The Christian-Muslim Frontier in Twelfth-Century Imagination: Military Mobilization, Victims of Violence, and the Intersection of Social Identities

Sunday, January 8, 2012: 8:30 AM
Superior Room B (Sheraton Chicago Hotel & Towers)
Juan Camilo Gómez-Rivas, American University in Cairo
This paper attempts to identify and analyze key elements in the transformation and emergence of the Muslim-Christian frontier in the imagination of the societies of the twelfth-century western Mediterranean. The paper posits that the long twelfth century of 1085-1248 was characterized by a profound transformation of the political and legal discourses of western Mediterranean communities, specifically through the mobilization of religio-political will in the direction of the frontier, both physical and psychological. The period between 1085-1248 was marked by the fall of the major Muslim urban centers of Iberia to Christian kingdoms and by the formation of large military coalitions, both Christian and Muslim, mobilized by ideologies of religious war based on universal religious identities. A comparison of Christian coalitions in contrast to the Muslim imperial polities (tribal confederations at heart) will be of interest in this context. Nevertheless, the solidification of this frontier in the shifting political and military control of cities and fortresses was accompanied by the development of religious, political, and legal discourses on both sides of the divide, which echoed each other in significant ways.

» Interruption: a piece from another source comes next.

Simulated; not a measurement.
{"formula": "Li4Ge9O20", "space_group": "C2", "property": "phonon spectrum", "method": {"name": "harmonic phonons by finite displacements in r²SCAN", "program": "Our DFT code for the forces and phonopy 4.13 for the interpolation, with our own scripts for the force constants and sums", "known_error": "In our tests of r²SCAN, 11 of 136 crystals with a measured structure had an imaginary mode, and in 7 crystals whose lowest mode was at 20i to 73i cm⁻¹, VASP's lay within 9 cm⁻¹ of it."}, "notes": ["The force constants are from frozen waves at 6 distinct wavevectors, on a superlattice that is at least 14 Å across.", "The LO–TO splitting is from Born charges and ε∞ found by perturbation theory in our DFT code with r²SCAN.", "The optical frequencies at Γ are without the shift of the longitudinal modes.", "The zone's boundary is listed only where a wave doubles the cell.", "The dispersion's lines are in the reciprocal axes of the conventional cell, and run from Γ up to the wave that doubles the primitive cell. A point with * is interpolated, which is least sure for the lowest branches, and can make a real mode imaginary. At ζ = 0 the longitudinal modes have their shift for that direction. Only the lowest and the highest modes are listed, and … stands for the rest.", "A negative frequency is an imaginary one.", "Wavevectors q are in the reciprocal axes of the conventional cell.", "The remaining notes are on the crystal's structure and ground state.", "The gap in r²SCAN is typically 20 to 30% too narrow, by our tests."], "caution": "Some of these results are doubtful; see the notes after them.", "values": {"has_imaginary_modes": true, "most_imaginary_frequency_cm-1": -104, "most_imaginary_at": "Γ", "highest_frequency_cm-1": 943, "optical_frequencies_at_gamma_cm-1": [-104, -29, 73, 82, 98, 101, 119, 119, 126, 134, 138, 145, 150, 157, 165, 166, 174, 186, 191, 192, 204, 207, 215, 223, 224, 227, 232, 242, 245, 247, 250, 251, 258, 271, 272, 277, 282, 286, 286, 292, 296, 305, 317, 322, 334, 343, 349, 353, 362, 376, 382, 404, 406, 410, 430, 431, 462, 468, 468, 488, 489, 499, 507, 507, 534, 536, 557, 557, 562, 570, 591, 596, 600, 605, 611, 631, 693, 698, 708, 713, 730, 741, 770, 774, 790, 803, 809, 816, 830, 834, 852, 853, 893, 896, 920, 928], "highest_longitudinal_frequency_at_gamma_cm-1": 943, "frequencies_at_zone_boundary_cm-1": {"q = (1, 0, 1/2)": [-102, 24, 66, 74, 80, 90, 94, 102, 104, 115, 128, 129, 131, 145, 151, 152, 153, 161, 166, 177, 178, 183, 186, 196, 201, 206, 219, 222, 224, 226, 234, 236, 241, 252, 254, 266, 269, 277, 278, 282, 285, 296, 301, 310, 316, 323, 328, 337, 344, 347, 363, 371, 379, 382, 392, 400, 412, 427, 450, 454, 464, 482, 490, 496, 505, 512, 526, 532, 539, 544, 560, 568, 575, 576, 590, 596, 609, 631, 632, 687, 710, 717, 736, 743, 749, 774, 774, 796, 798, 805, 810, 844, 851, 861, 865, 883, 898, 927, 930], "q = (1/2, 1/2, 0)": [-101, 38, 63, 64, 66, 73, 80, 102, 106, 109, 115, 125, 128, 142, 150, 152, 157, 160, 169, 173, 178, 181, 188, 194, 202, 213, 216, 223, 229, 235, 239, 241, 249, 253, 257, 261, 270, 275, 280, 284, 289, 292, 299, 304, 312, 315, 328, 337, 340, 345, 364, 376, 383, 396, 404, 408, 413, 423, 436, 459, 469, 472, 488, 490, 496, 513, 516, 530, 546, 555, 561, 564, 571, 590, 596, 600, 607, 628, 635, 690, 694, 714, 729, 739, 756, 771, 775, 792, 804, 807, 818, 836, 837, 855, 880, 894, 901, 928, 937], "q = (1/2, 1/2, 1/2)": [-98, 50, 58, 75, 81, 92, 97, 106, 106, 113, 124, 131, 140, 140, 146, 154, 157, 166, 171, 174, 176, 184, 189, 192, 192, 212, 214, 216, 223, 226, 236, 244, 245, 249, 258, 263, 266, 272, 278, 281, 284, 295, 296, 311, 313, 317, 330, 339, 341, 354, 357, 368, 384, 387, 396, 399, 413, 421, 437, 466, 473, 478, 490, 497, 506, 508, 518, 536, 540, 546, 560, 569, 573, 578, 588, 606, 615, 620, 637, 694, 703, 718, 720, 739, 749, 773, 779, 797, 799, 804, 826, 836, 842, 858, 869, 890, 900, 928, 934], "q = (1, 0, 0)": [-98, -23, 43, 64, 78, 80, 90, 102, 105, 107, 118, 120, 136, 146, 146, 152, 161, 164, 170, 177, 179, 182, 192, 197, 205, 210, 210, 214, 216, 225, 236, 244, 254, 254, 260, 264, 271, 272, 280, 284, 287, 290, 296, 300, 309, 325, 328, 335, 345, 355, 362, 380, 380, 389, 395, 400, 423, 429, 440, 454, 469, 480, 485, 500, 504, 510, 512, 520, 543, 554, 559, 562, 571, 586, 588, 608, 611, 619, 635, 686, 692, 728, 738, 739, 752, 773, 773, 803, 807, 815, 825, 832, 849, 850, 854, 883, 904, 922, 937], "q = (0, 0, 1/2)": [-91, 25, 53, 60, 78, 79, 92, 102, 108, 114, 128, 135, 140, 145, 148, 153, 157, 167, 168, 182, 186, 188, 193, 196, 199, 200, 210, 216, 217, 225, 234, 245, 247, 250, 251, 270, 273, 273, 279, 284, 290, 294, 308, 309, 311, 318, 326, 335, 349, 354, 357, 364, 374, 380, 390, 402, 418, 419, 448, 460, 471, 480, 490, 492, 506, 508, 524, 530, 541, 548, 563, 570, 576, 577, 586, 605, 617, 618, 628, 695, 699, 711, 714, 747, 751, 772, 792, 799, 801, 810, 816, 841, 849, 852, 874, 893, 899, 924, 930]}, "dispersion_cm-1": {"(ζ, 0, 0)": {"ζ = 0": [-96, 0, 0, 0, 42, 73, 85, 101, 107, 119, 121, 126, 134, 137, 148, 150, 165, "…", 853, 894, 896, 920, 934], "ζ = 1/2*": [-96, 20, 40, 53, 62, 72, 81, 94, 107, 117, 118, 124, 134, 136, 150, "…", 854, 887, 902, 921, 936], "ζ = 1": [-98, -23, 43, 64, 78, 80, 90, 102, 105, 107, 118, 120, 136, 146, 146, "…", 854, 883, 904, 922, 937]}, "(0, ζ, 0)": {"ζ = 0": [-104, -29, 0, 0, 0, 73, 82, 98, 101, 119, 120, 128, 134, 138, 145, 152, 157, "…", 892, 893, 902, 928, 943], "ζ = 1/2*": [-101, 36, 50, 61, 63, 81, 95, 100, 101, 108, 118, 121, 129, 140, 149, "…", 884, 888, 903, 928, 938], "ζ = 1": [-98, -23, 43, 64, 78, 80, 90, 102, 105, 107, 118, 120, 136, 146, 146, "…", 854, 883, 904, 922, 937]}, "(0, 0, ζ)": {"ζ = 0": [-92, -26, 0, 0, 0, 73, 83, 101, 106, 119, 120, 126, 134, 137, 150, 154, 160, "…", 875, 896, 898, 920, 933], "ζ = 1/4*": [-91, -13, 33, 40, 64, 78, 95, 101, 106, 112, 115, 126, 140, 145, 146, "…", 875, 895, 899, 922, 932], "ζ = 1/2": [-91, 25, 53, 60, 78, 79, 92, 102, 108, 114, 128, 135, 140, 145, 148, "…", 874, 893, 899, 924, 930]}}, "density_of_states": {"bin_width_cm-1": 50, "percent_of_modes": [1, 5, 7, 9, 9, 10, 7, 6, 4, 5, 5, 6, 4, 2, 4, 4, 5, 3, 3], "percent_imaginary": 1.1}, "mean_frequency_cm-1": null, "zero_point_energy_meV_per_atom": null, "vibrational_entropy_J_per_K_mol_atoms": null, "isochoric_heat_capacity_J_per_K_mol_atoms": null}, "structure": {"cell": {"a": 12.392, "b": 7.943, "c": 7.509, "beta": 90.58}, "sites": [["Li", "2a", 0, 0, 0], ["Li", "2a", 0, 0.3835, 0], ["Li", "4c", 0.1944, 0.7973, 0.6237], ["Ge", "2b", 0, 0.4357, 0.5], ["Ge", "4c", 0.0957, 0.0872, 0.3312], ["Ge", "4c", 0.0989, 0.6861, 0.24], ["Ge", "4c", 0.1525, 0.1644, 0.707], ["Ge", "4c", 0.2368, 0.5103, 0.9516], ["O", "4c", 0.0077, 0.1995, 0.7838], ["O", "4c", 0.0144, 0.5761, 0.6797], ["O", "4c", 0.0677, 0.8959, 0.2002], ["O", "4c", 0.1114, 0.9967, 0.5435], ["O", "4c", 0.1127, 0.5862, 0.0327], ["O", "4c", 0.1169, 0.3077, 0.4958], ["O", "4c", 0.1727, 0.9882, 0.8698], ["O", "4c", 0.1968, 0.3129, 0.8795], ["O", "4c", 0.2063, 0.6624, 0.3886], ["O", "4c", 0.221, 0.1379, 0.2282]], "relaxed_in": "r²SCAN", "starting_structure": "a calculated one from the Materials Project"}, "ground_state": {"method": "r²SCAN", "program": "our DFT code", "energy_above_hull_meV_per_atom": 32, "magnetic_order": "none"}, "notes_on_the_results": {"notes": ["There are imaginary modes at 6 of the 6 wavevectors that were calculated. The lowest calculated mode is 104i cm⁻¹ at Γ. It has 81% of its kinetic energy on Li and 13% on O. Li moves furthest. So the crystal would distort at 0 K, unless zero-point motion prevents it. Heat can make such a structure stable, which harmonic phonons can't show.", "The sums over the modes don't count as values, since they need every mode to be real. With every imaginary mode, which is 1.1% of all, taken as a real one of the same size, the sums over the zone give a mean frequency of 412 cm⁻¹, a zero-point energy of 76.6 meV per atom, and at 298 K an entropy of 18.1 and a heat capacity of 17.8 J/(K·mol of atoms). The lowest gap in the spectrum runs from 638 to 685 cm⁻¹."]}, "run_times": {"this_property": ["Our DFT code, r²SCAN single point, 452 runs: from 8 s (33 atoms, 48 k-points) to 60 s (66 atoms, 24 k-points) on 16 vCPUs, summing to 3.1 h.", "Our DFT code, r²SCAN DFPT permittivity and Born charges with their ground state (33 atoms, 3×3×3 k-mesh, further k-points of its own for the field's response): 30 s on 16 vCPUs (Intel Xeon).", "phonopy, phonon spectrum and thermal properties from given force constants (33 atoms): 41 s on 4 vCPUs (Intel Xeon).", "phonopy, phonon density of states from given force constants (33 atoms): 10 s on 4 vCPUs (Intel Xeon).", "phonopy, phonon dispersion from given force constants (33 atoms): 3 s on 4 vCPUs (Intel Xeon).", "Together these used 49 vCPU-hours."]}}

This paper argues that the emergence of the frontier as a mobilizing force is especially visible in the articulation of theories of holy war and in a legal discourse concerned with the victims of the violence of the frontier, since its movement presented a variety of novel legal situations as Christian polities assumed sovereignty over large populations of non-Christians and Muslim polities and communities formulated their response.

         This paper relies principally on Arabic legal and historiographical texts and will pay special attention to the articulation of universal sectarian identities, their mobilization in the interests of western Mediterranean political regimes, and the intersection of these identities with corporate and local interests.